Yesterday I tried yet another vegetarian recipe! I spotted this one on wholeliving.comand it looked amazing and super healthy so I had to give it  try.  


  • 3/4 cup black rice
  • 1 1/2 cups water
  • 1 bunch spinach, large stems removed and rinsed
  • 3 tablespoons vegetable oil
  • 2 cloves garlic, minced
  • 3 tablespoons finely chopped fresh ginger
  • 3 scallions, thinly sliced, white and green parts separated
  • 1 pound extra-firm tofu, cut into six 1/2-inch-thick rectangles
  • 1 tablespoon Sriracha sauce (I used a little soy sauce, hoisin sauce and thai chili paste instead – Thats what I had in the fridge)

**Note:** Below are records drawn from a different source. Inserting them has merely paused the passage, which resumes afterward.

Relaxed surfaces of ScIn3P4 (P63mc)

Miller indices refer to the conventional cell with roughly a = 8.3 Å, c = 6.7 Å. A slab's termination, or an adsorbate's site, needn't be the most stable one. Unless it was free, the lattice is the bulk crystal's, which may come from another functional.

A (10-10) slab (12 In, 16 P and 4 Sc atoms), relaxed in r2SCAN+rVV10:
32
Lattice="6.8101 0 0 0 8.347 0 0 0 26.9623" pbc="T T F"
P 6.109 2.09 7.227
P 6.109 6.257 7.227
In 3.825 2.088 8.05
In 3.825 6.259 8.05
In 6.771 0 8.512
Sc 6.767 4.173 8.528
P 2.562 0 8.718
P 2.54 4.173 8.7
P 5.905 0 10.983
P 5.894 4.173 10.978
Sc 3.351 0 11.162
In 3.345 4.173 11.18
In 6.709 2.102 12.219
In 6.709 6.245 12.219
P 2.465 2.086 12.326
P 2.465 6.261 12.326
P 5.87 2.086 14.636
P 5.87 6.261 14.636
In 3.304 2.102 14.743
In 3.304 6.245 14.743
Sc 6.756 0 15.8
In 6.75 4.173 15.782
P 2.5 0 15.98
P 2.489 4.173 15.984
P 5.967 0 18.245
P 5.945 4.173 18.262
Sc 3.362 4.173 18.434
In 3.366 0 18.45
In 0.42 2.088 18.913
In 0.42 6.259 18.913
P 2.704 2.09 19.735
P 2.704 6.257 19.735

A (11-20) slab (18 In, 24 P and 6 Sc atoms), relaxed in r2SCAN+rVV10:
48
Lattice="6.8101 0 0 0 14.4574 0 0 0 27.4455" pbc="T T F"
P 2.688 5.898 7.344
P 6.093 8.56 7.344
In 0.378 6.449 8.028
In 3.783 8.008 8.028
P 2.615 2.246 9.311
P 6.02 12.211 9.311
Sc 3.319 4.682 9.483
Sc 6.724 9.775 9.483
P 5.907 4.849 9.551
P 2.502 9.608 9.551
In 0.315 2.68 10.003
In 3.72 11.777 10.003
In 3.364 1.273 11.519
In 6.769 13.185 11.519
P 5.935 1.175 11.628
P 2.465 5.966 11.596
P 5.87 8.491 11.596
P 2.529 13.282 11.628
In 6.709 6.087 11.705
In 3.304 8.37 11.705
P 2.505 2.349 13.723
Sc 6.749 2.374 13.723
In 3.279 4.8 13.723
P 5.857 4.794 13.723
P 2.452 9.663 13.723
In 6.684 9.657 13.723
Sc 3.344 12.083 13.723
P 5.91 12.108 13.723
In 6.709 6.087 15.74
In 3.304 8.37 15.74
P 5.935 1.175 15.817
P 2.465 5.966 15.85
P 5.87 8.491 15.85
P 2.529 13.282 15.817
In 3.364 1.273 15.926
In 6.769 13.185 15.926
In 0.315 2.68 17.442
In 3.72 11.777 17.442
P 5.907 4.849 17.895
P 2.502 9.608 17.895
Sc 3.319 4.682 17.962
Sc 6.724 9.775 17.962
P 2.615 2.246 18.134
P 6.02 12.211 18.134
In 0.378 6.449 19.418
In 3.783 8.008 19.418
P 2.688 5.898 20.102
P 6.093 8.56 20.102

A (21-30) slab (24 In, 32 P and 8 Sc atoms), relaxed in r2SCAN+rVV10:
64
Lattice="6.8101 0 0 0 22.084 0 0 0 24.9398" pbc="T T F"
P 5.959 4.835 7.301
P 6.094 15.865 7.302
Sc 3.491 4.605 7.608
P 2.612 2.289 7.806
P 2.681 13.281 7.835
In 3.78 15.489 8.086
In 0.25 2.859 8.32
In 0.34 13.9 8.377
P 6.046 19.832 8.527
P 5.961 8.773 8.569
In 6.655 6.409 9.202
Sc 6.736 17.471 9.171
P 2.456 6.233 9.294
In 3.651 8.441 9.349
P 2.514 17.346 9.289
In 3.748 19.552 9.3
In 3.408 1.63 10.113
P 5.974 1.555 10.194
Sc 3.345 12.58 10.171
P 5.918 12.593 10.182
In 6.795 21.215 10.504
In 6.697 10.139 10.578
P 2.552 21.328 10.612
P 2.459 10.212 10.657
P 5.9 5.492 11.51
P 5.898 16.602 11.489
In 3.325 5.469 11.622
In 3.327 16.563 11.649
Sc 6.759 3.125 12.037
P 2.486 14.181 12.01
In 6.722 14.224 12.002
P 2.52 3.084 12.073
In 3.317 9.437 12.938
P 5.891 9.48 12.929
Sc 3.354 20.537 12.903
P 5.925 20.578 12.867
In 6.732 7.099 13.291
In 6.73 18.193 13.318
P 2.495 18.169 13.43
P 2.493 7.059 13.451
P 5.957 2.333 14.328
P 5.864 13.449 14.283
In 3.39 2.446 14.436
In 3.292 13.522 14.362
P 2.569 0.023 14.745
P 2.513 11.069 14.758
Sc 6.75 11.082 14.769
In 0.003 22.032 14.827
In 0.343 4.109 15.64
In 0.246 15.221 15.591
P 5.861 17.428 15.646
P 5.919 6.315 15.651
In 3.25 17.252 15.737
Sc 3.331 6.191 15.769
P 2.641 3.83 16.412
P 2.556 14.889 16.371
In 3.745 9.762 16.563
In 3.655 20.802 16.62
In 0.375 8.172 16.854
P 6.086 10.381 17.105
P 6.017 21.372 17.133
Sc 0.086 19.056 17.332
P 2.689 7.797 17.638
P 2.554 18.826 17.639

A (20-23) slab (36 In, 48 P and 12 Sc atoms), relaxed in r2SCAN+rVV10 with the first 32 atoms held:
96
Lattice="8.347 0 0 4.1735 25.6085 0 0 0 25.0841" pbc="T T F"
In 2.074 4.65 11.306
In 6.273 4.65 11.306
Sc 4.173 17.459 11.301
In 8.347 17.472 11.295
P 4.173 9.074 11.548
P 8.347 9.074 11.542
P 6.257 21.882 11.545
P 10.436 21.882 11.545
In 2.099 10.554 11.619
In 6.248 10.554 11.619
In 8.347 23.34 11.63
Sc 4.173 23.351 11.621
P 2.089 2.163 11.867
P 6.257 2.163 11.867
P 4.173 14.971 11.865
P 8.347 14.966 11.862
Sc 4.173 1.594 13.223
In 8.347 1.607 13.217
In 6.248 14.393 13.229
In 10.446 14.393 13.229
P 2.089 6.017 13.467
P 6.257 6.017 13.467
Sc 4.173 7.486 13.543
P 4.173 18.818 13.464
P 8.347 18.818 13.47
In 6.273 20.297 13.541
In 10.421 20.297 13.541
In 8.347 7.475 13.553
P 2.084 11.907 13.789
P 6.263 11.907 13.789
P 4.173 24.71 13.785
P 8.347 24.715 13.787
P 6.192 2.317 7.546
P 2.15 2.3 7.555
P 4.169 15.081 7.559
P 8.364 15.133 7.596
Sc 8.025 23.557 7.561
P 4.182 20.985 7.816
Sc 4.165 3.762 7.858
P 2.071 7.962 7.856
P 6.28 7.962 7.852
In 5.578 10.324 7.947
P 8.37 21.188 7.892
In 5.089 23.332 7.877
In 2.774 10.324 7.95
In 8.349 3.394 8.206
In 6.254 16.264 8.307
In 10.454 16.296 8.339
In 6.285 20.601 9.232
In 10.467 20.703 9.236
In 4.177 7.623 9.31
Sc 8.347 7.754 9.291
In 6.232 0.86 9.633
P 2.064 12.131 9.602
P 6.287 12.13 9.599
Sc 8.349 13.624 9.632
P 8.338 24.943 9.639
In 2.069 0.85 9.656
In 4.176 13.599 9.661
P 4.147 24.976 9.661
P 8.347 5.24 9.936
P 4.173 5.154 9.971
P 6.258 18.13 10.011
P 10.44 18.17 10.021
Sc 8.342 11.183 15.165
In 4.174 11.456 15.183
In 6.358 23.984 15.235
In 10.365 24.142 15.181
P 4.17 2.826 15.362
P 10.339 15.602 15.403
P 6.236 15.817 15.434
P 8.351 3 15.488
In 2.171 4.378 15.508
In 6.176 4.372 15.513
Sc 8.411 17.218 15.49
P 4.175 8.938 15.621
In 4.017 17.041 15.625
P 10.573 21.689 15.706
P 8.347 8.64 15.886
Sc 4.135 20.106 15.9
P 6.309 21.458 15.856
Sc 8.383 0.558 16.258
In 8.542 20.434 16.471
In 2.235 7.657 16.589
In 6.115 7.658 16.592
In 6.247 13.705 16.814
In 4.164 0.771 16.864
In 10.418 13.571 16.873
P 8.292 12.383 17.385
P 6.218 25.216 17.444
P 10.507 25.304 17.423
P 4.198 12.449 17.548
P 9.367 18.341 17.595
P 3.202 18.506 17.614
P 3.059 5.584 17.695
P 5.291 5.583 17.695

  • Lime wedges, for serving
  • *I also added some fresh green beans as well!


  1. Bring rice and water to a boil in a small saucepan. Reduce to a simmer, cover, and cook until rice is tender and liquid is absorbed, about 45 minutes. Let stand 5 minutes. Fluff with a fork and set aside.
  2. Steam spinach, covered, in 1 tablespoon oil over medium-high heat for 2 minutes; set aside. Saute garlic, ginger, and scallion whites in remaining oil until fragrant, about 1 minute. I added my green beans to the garlic, ginger and scallion whites and satteed for a bit and set it saide.  Add tofu and Sriracha and cook until tofu is golden, about 6 minutes per side. Remove and set aside.
  3. Add rice to skillet and cook over medium-high heat until crisp, about 2 minutes. Serve with spinach, green beans and tofu. Garnish with scallion greens and serve with lime.
This was great! If you don't eat Tofu you can substitute for chicken breast.